Using the text about The Candlestickmaker, answer these:
(a) Where is The Candlestickmaker now available?
(b) Which three figures does the rhyme name as being in the tub?
(c) What is the name of the spy ship?

Given text:
######
The Candlestickmaker is now available on Amazon!

Viet Nam, drugs & rock 'n roll circa 1968, the year that everything changed. Read the Prologue here!
Rub a dub dub
Three men in a tub
And who do you think they be?
The butcher, the baker
The candlestickmaker
And all of them lost at sea.


Aboard the spy ship U.S.S. Argosy in the war-tossed waters off the coast of Vietnam, three young American sailors form an unlikely bond. Each has fled an America they were raised to love but somehow no longer understand. When forced to choose whether to face combat or stay and fight the war in the streets, they sign up for a war that reflected the conflict that raged inside each of them. The one thing of which they were certain was that the only people in the world that they could depend on were each other.
######
Material provided:
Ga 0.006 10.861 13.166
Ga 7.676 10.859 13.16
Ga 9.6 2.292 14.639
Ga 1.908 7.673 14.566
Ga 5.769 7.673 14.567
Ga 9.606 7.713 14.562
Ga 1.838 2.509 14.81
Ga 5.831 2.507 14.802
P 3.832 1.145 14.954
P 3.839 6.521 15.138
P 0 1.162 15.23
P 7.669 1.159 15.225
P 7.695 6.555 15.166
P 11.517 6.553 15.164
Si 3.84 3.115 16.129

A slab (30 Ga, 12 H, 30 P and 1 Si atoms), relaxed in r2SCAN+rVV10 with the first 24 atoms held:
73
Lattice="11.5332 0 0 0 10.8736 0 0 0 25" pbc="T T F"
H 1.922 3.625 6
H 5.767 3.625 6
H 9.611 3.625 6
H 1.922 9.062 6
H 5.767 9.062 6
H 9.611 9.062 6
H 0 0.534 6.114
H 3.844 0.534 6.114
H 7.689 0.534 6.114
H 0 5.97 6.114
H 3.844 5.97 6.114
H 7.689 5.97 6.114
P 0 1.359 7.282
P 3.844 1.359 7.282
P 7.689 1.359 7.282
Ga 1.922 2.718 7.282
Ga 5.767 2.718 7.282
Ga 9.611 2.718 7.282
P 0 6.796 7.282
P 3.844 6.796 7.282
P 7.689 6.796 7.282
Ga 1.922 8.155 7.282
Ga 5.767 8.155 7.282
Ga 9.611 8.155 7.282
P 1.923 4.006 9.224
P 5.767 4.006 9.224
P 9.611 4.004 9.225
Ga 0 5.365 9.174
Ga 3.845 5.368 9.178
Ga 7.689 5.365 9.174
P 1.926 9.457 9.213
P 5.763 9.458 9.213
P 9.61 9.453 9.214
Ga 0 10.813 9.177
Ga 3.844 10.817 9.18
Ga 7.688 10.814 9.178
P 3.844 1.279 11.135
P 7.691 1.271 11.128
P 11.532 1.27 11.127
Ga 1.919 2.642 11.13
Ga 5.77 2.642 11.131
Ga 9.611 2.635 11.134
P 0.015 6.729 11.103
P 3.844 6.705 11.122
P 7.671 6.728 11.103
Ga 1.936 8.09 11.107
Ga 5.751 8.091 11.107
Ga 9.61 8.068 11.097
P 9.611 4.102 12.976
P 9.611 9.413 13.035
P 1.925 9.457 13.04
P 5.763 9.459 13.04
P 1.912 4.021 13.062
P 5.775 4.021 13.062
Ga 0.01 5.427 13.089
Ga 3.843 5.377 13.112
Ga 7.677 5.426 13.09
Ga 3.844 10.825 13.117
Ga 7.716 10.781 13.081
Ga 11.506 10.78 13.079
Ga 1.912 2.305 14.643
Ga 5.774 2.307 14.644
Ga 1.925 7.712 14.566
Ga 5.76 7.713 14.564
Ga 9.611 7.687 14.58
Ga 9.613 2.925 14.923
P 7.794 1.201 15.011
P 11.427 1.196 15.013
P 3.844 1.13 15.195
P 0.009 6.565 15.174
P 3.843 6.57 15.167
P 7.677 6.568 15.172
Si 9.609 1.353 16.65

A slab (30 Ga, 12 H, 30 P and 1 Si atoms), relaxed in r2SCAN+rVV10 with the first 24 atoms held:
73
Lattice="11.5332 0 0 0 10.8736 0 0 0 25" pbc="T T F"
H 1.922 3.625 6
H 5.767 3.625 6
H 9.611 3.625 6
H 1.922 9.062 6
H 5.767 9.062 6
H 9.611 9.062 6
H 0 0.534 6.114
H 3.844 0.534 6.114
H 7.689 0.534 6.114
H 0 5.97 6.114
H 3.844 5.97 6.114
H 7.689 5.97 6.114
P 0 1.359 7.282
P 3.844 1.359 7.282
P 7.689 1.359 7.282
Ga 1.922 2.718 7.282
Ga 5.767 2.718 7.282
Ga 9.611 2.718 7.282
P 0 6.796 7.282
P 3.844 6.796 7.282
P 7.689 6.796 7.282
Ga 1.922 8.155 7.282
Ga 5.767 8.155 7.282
######
Completed task:
(a) Amazon
(b) The butcher, the baker and the candlestickmaker
(c) U.S.S. Argosy